Text excerpt -
1b. Tropospheric bromine
Perspective:
Reactive bromine-containing species affect tropospheric chemistry through the budget of ozone, HOx, and NOx perturbations; formation of secondary organic aerosol (SOA); and the fate of pollutants such as VOCs, sulphur, and mercury (Schmidt et al., 2016; Chen et al., 2017; Abrahamsson et al., 2018; Peng et al., 2021).
Field measurements and modeling studies suggest that reactive bromine arises mainly from the oxidation and photolysis of organobromine molecules and sea salt aerosol (SSA) debromination, however, reported values varied in a large range with a degree of uncertainties.
The relative importance of anthropogenic sources is still uncertain, due to lack of research on anthropogenic short-lived bromine substances, unrefined anthropogenic emission inventories and uncertainties in the knowledge of tropospheric bromine chemistry.

Questions -
1/ From the tropospheric bromine excerpt, list every reason it gives for why the relative importance of anthropogenic sources is still uncertain.
2/ Answer these questions using the tropospheric bromine excerpt:
(a) Which pollutants have their fate affected by reactive bromine-containing species?
(b) According to field measurements and modeling studies, what does reactive bromine mainly arise from?
(c) What does the abbreviation SOA stand for?

Given records -

Calculated properties

Task: estimate the HSE06 hybrid DFT result for orthorhombic Al$_6$Mn (-1.5% uniaxial deformation along [001]).
Answer: electronic DOS in a window of about ±0.4 eV centered on the Fermi energy 0.216 states/eV per atom, strain-induced change in total energy 1.660 meV per atom and uniaxial stress (tension positive) -2.504 GPa

Task: estimate the r2SCAN meta-GGA result for Co$_4$GeMn$_3$ [Cmmm].
Answer: electronic DOS in a window of about ±0.4 eV centered on the Fermi energy 0.662 states/eV per atom, spin polarisation in the vicinity of the Fermi level 40.06 %, largest on-site spin moment 3.277 Bohr magnetons and energy difference ΔE with respect to the I4/mmm ordered configuration 26.96 meV per atom

In experiments on unstrained O4V2Zn (I41/amd), the ordered moment is 0.65 μB (for V, 1.8 K, neutron powder diffraction).
Task: estimate the SOGGA result for tetragonal spinel O$_4$V$_2$Zn (ε$_{biax}$ = +3% in the (001) plane, all other strains zero).
Answer: electronic DOS in a window of about ±0.4 eV centered on the Fermi energy 0.703 states/eV per atom and largest on-site spin moment 1.587 Bohr magnetons

Task: estimate the v2-sregTM result for NbV7B8 [C2] (+1% biaxial strain in the (001) plane).
Answer: electronic DOS in a window of about ±0.4 eV centered on the Fermi energy 0.366 states/eV per atom

Q: What does r2SCAN meta-GGA give for AgCo$_2$CuNi$_{12}$ [Cmmm]?
A: The electronic DOS in a window of about ±0.4 eV centered on the Fermi energy is 1.054 states/eV per atom, the spin polarisation in the vicinity of the Fermi level is -72.65 % and the largest on-site spin moment is 2.047 Bohr magnetons.

Task: estimate the r2SCAN meta-GGA result for Sr3CaAg8 [C2] (at 1 GPa).
Answer: electronic DOS in a window of about ±0.4 eV centered on the Fermi energy 0.371 states/eV per atom

Q: What does DFT (PBEsol) give for BCNi$_2$ [Cc]?
A: The electronic DOS in a window of about ±0.4 eV centered on the Fermi energy is 0.466 states/eV per atom, the highest phonon frequency at q = 0 for the cell used in the calculation is 1089 1/cm and the energy difference ΔE with respect to the Amm2 ordered configuration is 23.68 meV per atom.

Task: estimate the HSE06 hybrid DFT result for Al$_3$AsSb$_2$ [Cmcm].
Answer: electronic DOS in a window of about ±0.4 eV centered on the Fermi energy 0.248 states/eV per atom

Q: What does r2SCAN+SOC give for Bi$_2$Hf$_6$Sn [P$\bar{6}$2c]?
A: The electronic DOS in a window of about ±0.4 eV centered on the Fermi energy is 0.593 states/eV per atom.

Q: What does DFT (PBEsol) give for WMoRu5Ir [Amm2]?
A: The electronic DOS in a window of about ±0.4 eV centered on the Fermi energy is 0.846 states/eV per atom.

Q: What does DFT (PBEsol) give for AgCr$_3$S$_8$ [C2/m]?
A: The electronic DOS in a window of about ±0.4 eV centered on the Fermi energy is 0.413 states/eV per atom, the spin polarisation in the vicinity of the Fermi level is 13.39 % and the largest on-site spin moment is 2.519 Bohr magnetons.

Q: What does DFT (PBEsol) give for NiRh$_6$V$_5$ [Immm] (-1% uniaxial deformation along [100])?
A: The electronic DOS in a window of about ±0.4 eV centered on the Fermi energy is 0.990 states/eV per atom, the strain-induced change in total energy is 0.748 meV per atom and the uniaxial stress (tension positive) is -1.831 GPa.

Q: What does r2SCAN-L give for MoS$_2$TaTe$_2$ [P3m1]?
A: The electronic DOS in a window of about ±0.4 eV centered on the Fermi energy is 0.504 states/eV per atom.

Task: estimate the MS-PBEl result for Ni5Si [Pmmn] (no spin).
Answer: electronic DOS in a window of about ±0.4 eV centered on the Fermi energy 1.135 states/eV per atom

Task: estimate the DFT (PBEsol) result for As$_2$BiP$_3$Y$_6$ [C2/m] (using the La$_6$P$_3$As$_2$Bi cell parameters).
Answer: electronic DOS in a window of about ±0.4 eV centered on the Fermi energy 0.149 states/eV per atom

Q: What does r2SCAN meta-GGA give for SrCd6ZnAg3 [Amm2]?
A: The electronic DOS in a window of about ±0.4 eV centered on the Fermi energy is 0.382 states/eV per atom.

Task: estimate the rSCAN result for C$_2$Hf$_2$SSeZr$_2$ [P3m1] (ordered P3m1 structure with 5% unlike-atom pairs).
Answer: electronic DOS in a window of about ±0.4 eV centered on the Fermi energy 0.207 states/eV per atom

Task: estimate the DFT (PBEsol) result for YZn2AlGa [P2221].
Answer: electronic DOS in a window of about ±0.4 eV centered on the Fermi energy 0.245 states/eV per atom and energy difference ΔE with respect to the Pma2 ordered configuration -0.889 meV per atom

Task: estimate the DFT (PBEsol) result for AuCaCuSn$_2$ [P1].
Answer: electronic DOS in a window of about ±0.4 eV centered on the Fermi energy 0.381 states/eV per atom and energy difference ΔE with respect to the P2/c ordered configuration 2.298 meV per atom

Task: estimate the DFT (PBEsol) result for Nb$_{11}$Ru [Immm] (+1.5% uniaxial deformation along [010]).
Answer: electronic DOS in a window of about ±0.4 eV centered on the Fermi energy 1.094 states/eV per atom, strain-induced change in total energy 2.293 meV per atom and uniaxial stress (tension positive) 3.232 GPa

Task: estimate the WC result for Zr7C3N4 [R-3m].
Answer: electronic DOS in a window of about ±0.4 eV centered on the Fermi energy 0.272 states/eV per atom

Q: What does DFT (PBEsol) give for MoRu$_{12}$ [Im$\bar{3}$] (ε$_{biax}$ = +1.5% in the (001) plane, all other strains zero)?
A: The electronic DOS in a window of about ±0.4 eV centered on the Fermi energy is 1.147 states/eV per atom, the strain-induced change in total energy is 12.32 meV per atom and the direction-averaged in-plane stress σ$_{ip}$ (positive for tension) is 9.892 GPa.

Task: estimate the DFT-LDA result for Mg4Pd2GaAl [P-6m2] (remark: doubtful: the k-mesh, or the interpolation on it, may be too coarse).
Answer: electronic DOS in a window of about ±0.4 eV centered on the Fermi energy 0.293 states/eV per atom

Q: What does r2SCAN meta-GGA give for In$_2$S$_6$Ta$_3$ [R32] (remark: doubtful: this method may have relaxed the cell to another structure than the given one)?
A: The electronic DOS in a window of about ±0.4 eV centered on the Fermi energy is 0.253 states/eV per atom.

Q: What does r2SCAN+D3(BJ) give for S$_6$SnV$_2$ [C2/m] (treated as non-magnetic) (remark: doubtful: the average over energy may be far from the value at the Fermi level itself, and can even change the other way)?
A: The electronic DOS in a window of about ±0.4 eV centered on the Fermi energy is 0.545 states/eV per atom.

Task: estimate the DFT-LDA result for Cu$_4$ScYZr$_6$ [I4mm].
Answer: electronic DOS in a window of about ±0.4 eV centered on the Fermi energy 0.903 states/eV per atom

Task: estimate the DFT-LDA result for ordered Hf$_{0.5}$Zr$_{0.5}$Pd$_3$ [P4/mmm] (remark: doubtful: the average over energy may be far from the value at the Fermi level itself, and can even change the other way).
Answer: electronic DOS in a window of about ±0.4 eV centered on the Fermi energy 0.660 states/eV per atom

Task: estimate the TM result for C$_{26}$H$_{12}$Cl$_4$GaSe$_{14}$ [P2$_1$/m] (using the C$_{26}$H$_{12}$Cl$_4$GaS$_{14}$ cell parameters).
Answer: electronic DOS in a window of about ±0.4 eV centered on the Fermi energy 0.051 states/eV per atom

Q: What does rev-vdW-DF2 give for ClISe$_8$Ta$_2$ [P1] (using the Ta$_2$Te$_8$ICl cell parameters)?
A: The electronic DOS in a window of about ±0.4 eV centered on the Fermi energy is 0.543 states/eV per atom.

Q: What does DFT-LDA give for N$_2$NbSc [P$\bar{6}$m2]?
A: The electronic DOS in a window of about ±0.4 eV centered on the Fermi energy is 0.204 states/eV per atom.

Q: What does r2SCAN meta-GGA give for MgMnRu2 [R-3m]?
A: The electronic DOS in a window of about ±0.4 eV centered on the Fermi energy is 0.943 states/eV per atom and the largest on-site spin moment is 3.006 Bohr magnetons.

Task: estimate the r2SCAN meta-GGA result for C18H8N4Te2 [C2/m] (-1% biaxial strain in the (001) plane).
Answer: electronic DOS in a window of about ±0.4 eV centered on the Fermi energy 0.130 states/eV per atom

Exercise solutions -
1/
- Lack of research on anthropogenic short-lived bromine substances
- Unrefined anthropogenic emission inventories
- Uncertainties in the knowledge of tropospheric bromine chemistry

2/
(a) VOCs, sulphur, and mercury.
(b) The oxidation and photolysis of organobromine molecules, and sea salt aerosol (SSA) debromination.
(c) Secondary organic aerosol.